For an African Women’s Decade in More than Name Only

Posted on 10 March 2010 by admin

Liberia’s new farmers like Jeanet Gay do not have husbands to support them and their children. Credit: Rebecca Murray/IPS

By Christian Benoni

UNITED NATIONS, Mar 10 (IPS/TerraViva) The African Union’s declaration that 2010/2020 is the African Women’s decade will mean little if governments fail to ratify and implement the Protocol to the African Charter on Human and People’s Rights on the Rights of Women.

Delegates at the Beijing +15 meeting in New York say implementation of the protocol, popularly known as the African women’s protocol, holds the key to advancing the rights of women on the continent. So far, only 27 countries, half of the continent’s nations, have ratified the instrument, regarded as progressive in safeguarding women’s rights.

The protocol, which came into force in 2005, requires state parties to eliminate sexual violence, discrimination and other harmful practices against women, and ensure gender equality and reproductive health rights, as well as the right to inherit property. While some countries have ratified the protocol, lack of implementation has seen continued human rights violations against women.

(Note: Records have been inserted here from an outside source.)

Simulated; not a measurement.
{"formula": "TiMo15", "space_group": "Cmmm", "property": "Bader charges", "method": {"name": "r²SCAN, with Bader's analysis of the density", "program": "our DFT code", "known_error": "In our tests on over 100 crystals, our DFT code's and VASP's mean charges of an element differed by 0.01 e in the median, and by about 0.3 e at most, in perchlorates, where our DFT code's match a calculation with all the electrons."}, "notes": ["Sites are numbered by element in the order of the structure's list, and are given only where an element's atoms differ by 0.05 e or more.", "A Bader charge is not an oxidation state: in a salt it's usually smaller, and in an alloy it also counts how the atoms share the space.", "Our own script averages the atoms' charges, and gives any maximum of the density on a bond between two like atoms of a non-metal or metalloid to those atoms.", "Electrons between the atoms, as in an electride, count as an atom's unless the density has a maximum there."], "structure": {"cell": {"a": 6.297, "b": 8.909, "c": 8.909}, "sites": [["Ti", "2a", 0, 0, 0], ["Mo", "2b", 0.5, 0, 0], ["Mo", "2c", 0.5, 0, 0.5], ["Mo", "2d", 0, 0, 0.5], ["Mo", "4e", 0.25, 0.25, 0], ["Mo", "4f", 0.25, 0.25, 0.5], ["Mo", "8n", 0, 0.2488, 0.2493], ["Mo", "8o", 0.2506, 0, 0.2516]], "relaxed_in": "r²SCAN", "starting_structure": "a guess, made by putting other elements into another crystal's structure, and relaxing or resizing it with learned potentials"}, "values": {"mean_charges_e": {"Ti": 1.22, "Mo": -0.08}, "charges_of_unlike_sites_e": {"Mo1": -0.1, "Mo2": 0.02, "Mo3": 0.0, "Mo4": -0.22, "Mo5": -0.01, "Mo6": -0.05, "Mo7": -0.12}, "mean_basin_volumes_Å3": {"Ti": 9.8, "Mo": 16.0}}, "ground_state": {"method": "r²SCAN", "program": "our DFT code", "energy_above_hull_meV_per_atom": 0, "magnetic_order": "none"}, "run_times": {"this_property": ["Our DFT code, r²SCAN single point with Bader charges (16 atoms, 864 k-points): 37 s on 16 vCPUs (AMD EPYC)."]}}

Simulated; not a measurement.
{"formula": "LaFe3Si2", "space_group": "P6_3/mmc", "property": "electric field gradients and quadrupole couplings", "method": {"name": "r²SCAN", "program": "dft", "known_error": "In our tests on 74 crystals, none a known magnet or with a U, 83 quadrupole couplings lay typically 10% from the measured ones, but small ones can be far off, and in four salts with nearly degenerate d orbitals Fe's Mössbauer splittings were mostly 1.6 to 3 times too large."}, "notes": ["The gradients are for atoms at rest. Vzz is the tensor's principal value of largest size. A coupling is the size of eQVzz/h, for the isotope's tabulated quadrupole moment Q (Stone, IAEA, INDC(NDS)-0833, 2021). A site's number counts its element's sites in the structure's order.", "The gradients are those of the magnetic state, whose order, uneven filling of the orbitals or slight distortion can give a site a gradient or an asymmetry that the structure's symmetry forbids. Where it makes a site's atoms differ, the largest is given. An NQR line leaves out the hyperfine field of that order, which would split it.", "The remaining notes are on the crystal's structure and ground state.", "r²SCAN can give a metal moments that are too large, or that the real one lacks, and can choose the wrong order."], "caution": "Some of these results are doubtful; see the notes after them.", "structure": {"cell": {"a": 3.994, "c": 14.191}, "sites": [["La", "2b", 0, 0, 0.25], ["Fe", "2a", 0, 0, 0], ["Fe", "4f", "1/3", "2/3", 0.0659], ["Si", "4f", "1/3", "2/3", 0.5998]], "relaxed_in": "r²SCAN", "starting_structure": "a calculated one from the Alexandria database"}, "values": {"sites": {"La": {"Vzz_1e21_V_per_m2": -5.78, "asymmetry": 0.0, "Vzz_axis": "along c", "isotope": "139La", "quadrupole_coupling_size_MHz": 28.8, "highest_NQR_line_MHz": 6.17}, "Fe1": {"Vzz_1e21_V_per_m2": 4.39, "asymmetry": 0.0}, "Fe2": {"Vzz_1e21_V_per_m2": 1.81, "asymmetry": 0.0}, "Si": {"Vzz_1e21_V_per_m2": 0.02}}}, "ground_state": {"method": "r²SCAN", "program": "dft", "energy_above_hull_meV_per_atom": 0, "magnetic_order": "ferromagnetic"}, "notes_on_the_results": {"notes": ["At Fe1, Fe2 and Si, a coarser mesh of k-points may change the gradient by up to a quarter, or by 0.04 × 10²¹ V/m² where it is small.", "At Si the asymmetry comes out as 0.00. Only Vzz is given as a value, and it shows only that the gradient is near zero, since in a metal so small a one may be mostly the k-mesh's noise."]}, "run_times": {"this_property": ["r²SCAN single point with electric field gradients, 2 runs (12 atoms, spin-polarised): 28 s (588 k-points) and 34 s (1,280 k-points) on 16 vCPUs (AMD EPYC)."]}}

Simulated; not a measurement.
{"formula": "NbNi6Sb", "space_group": "Pmm2", "property": "plasma frequency and Fermi velocity", "method": {"name": "r²SCAN", "program": "The DFT code and BoltzTraP2 26.3.1", "known_error": "In our tests on 28 metals, its plasma frequencies missed the measured ones by 13% in the median and were mostly too high, most of all in the magnets Fe and FeSn, at 1.7 and 2.6 times the measured."}, "notes": ["BoltzTraP2 interpolated the bands from 888 irreducible k-points. The sums over the Fermi surface are at 300 K, without spin–orbit coupling. The plasma frequency is Drude's, unscreened. All electrons are taken to have one mean free path λ, which isn't calculated. Correlations that make electrons heavier are left out."], "structure": {"cell": {"a": 4.227, "b": 5.161, "c": 4.496}, "sites": [["Nb", "1a", 0, 0, 0], ["Ni", "1b", 0, 0.5, 0.0154], ["Ni", "1c", 0.5, 0, 0.6515], ["Ni", "2g", 0, 0.2507, 0.4936], ["Ni", "2h", 0.5, 0.2489, 0.1708], ["Sb", "1d", 0.5, 0.5, 0.6758]], "relaxed_in": "r²SCAN", "starting_structure": "a calculated one from the Open Quantum Materials Database"}, "values": {"plasma_frequency_eV": 3.37, "rms_fermi_velocity_1e5_m_per_s": 2.77, "resistivity_times_mean_free_path_1e-16_ohm_m2": 12.8, "lowest_plasma_frequency_eV": 3.01, "highest_plasma_frequency_eV": 3.82, "resistivity_times_mean_free_path_along_best_axis_1e-16_ohm_m2": 10.4, "resistivity_times_mean_free_path_along_worst_axis_1e-16_ohm_m2": 15.1}, "ground_state": {"method": "r²SCAN", "program": "dft", "energy_above_hull_meV_per_atom": 58, "magnetic_order": "none"}, "notes_on_the_results": {"notes": ["The plasma frequency is 3.82 eV along a, 3.22 along b and 3.01 along c, with a root mean square of 3.37. On their own k-mesh, these sums have 0.69 states per eV and atom at the Fermi level.", "The resistivity times λ is 10.4 × 10⁻¹⁶ Ω m² along a, 13.9 along b and 15.1 along c, with a harmonic mean of 12.8."]}, "run_times": {"this_property": ["r²SCAN single point with band energies (8 atoms, 480 k-points, bands at 140 k-points): 40 s on 4 vCPUs (Intel Xeon).", "r²SCAN single point with band energies, 4 runs (8 atoms, 480 k-points): from 17 s (bands at 320 k-points) to 52 s (bands at 888 k-points) on 16 vCPUs (Intel Xeon), summing to 2.1 min.", "BoltzTraP2, band interpolation and Boltzmann transport, 3 runs (8 atoms, 6 bands): from 4 s (330 irreducible k-points) to 6 s (888 irreducible k-points) on 4 vCPUs (Intel Xeon), summing to 15 s.", "Together these used 37 vCPU-minutes."]}}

“The rights to cultivate and transfer customary land in Malawi are still granted by traditional chiefs who do not allow women to own land,” says Luciana Kuboma, a smallholder farmer in the southern African country.

“Women are in the process left poor and cannot even access credit at microfinance institutions because they have nothing to present as collateral,” she adds.

In most parts of Africa, women lose land or matrimonial property to in-laws upon the death of their husbands. Many become destitute because they are unable to use the land to feed their children.

Addressing such traditional practices calls not only for implementing the protocol, but urgent budgets to support the implementation.

“We must now move from rhetoric to action. Our governments must put money into awareness-creation programmes, and building partnerships with religious and cultural institutions so as to change their attitudes towards such practices,” says Elizabeth Musoke of Maarifa Community Women’s Group, based in Nairobi.

Training is also crucial for police and magistrates who handle rape and other sexual violence cases. According to Tina Musuya, executive director of the Centre for Domestic Violence Prevention in Uganda, negative attitudes and blame towards survivors of sexual violence discourage them from reporting crimes.

“We have unsupportive law enforcement officers who mock rape, blaming women for having been scantily dressed at the time of the rape occurred. Also, magistrates reduce jail sentences on rape on pretext that if the head of the house is in jail, the family will have no provider,” she notes.

The situation is similar in neighbouring Kenya, where despite the Sexual Offences Act stipulating a minimum sentence of 10 years imprisonment and a maximum of life imprisonment, offenders are sometimes released after a few months, making the law far less effective as a deterrent.

Kenya is among the countries that have signed but not yet ratified the African women’s protocol. The heat is on now for such countries to “put their money where their mouth is” to ensure women enjoy their human rights, says Musuya.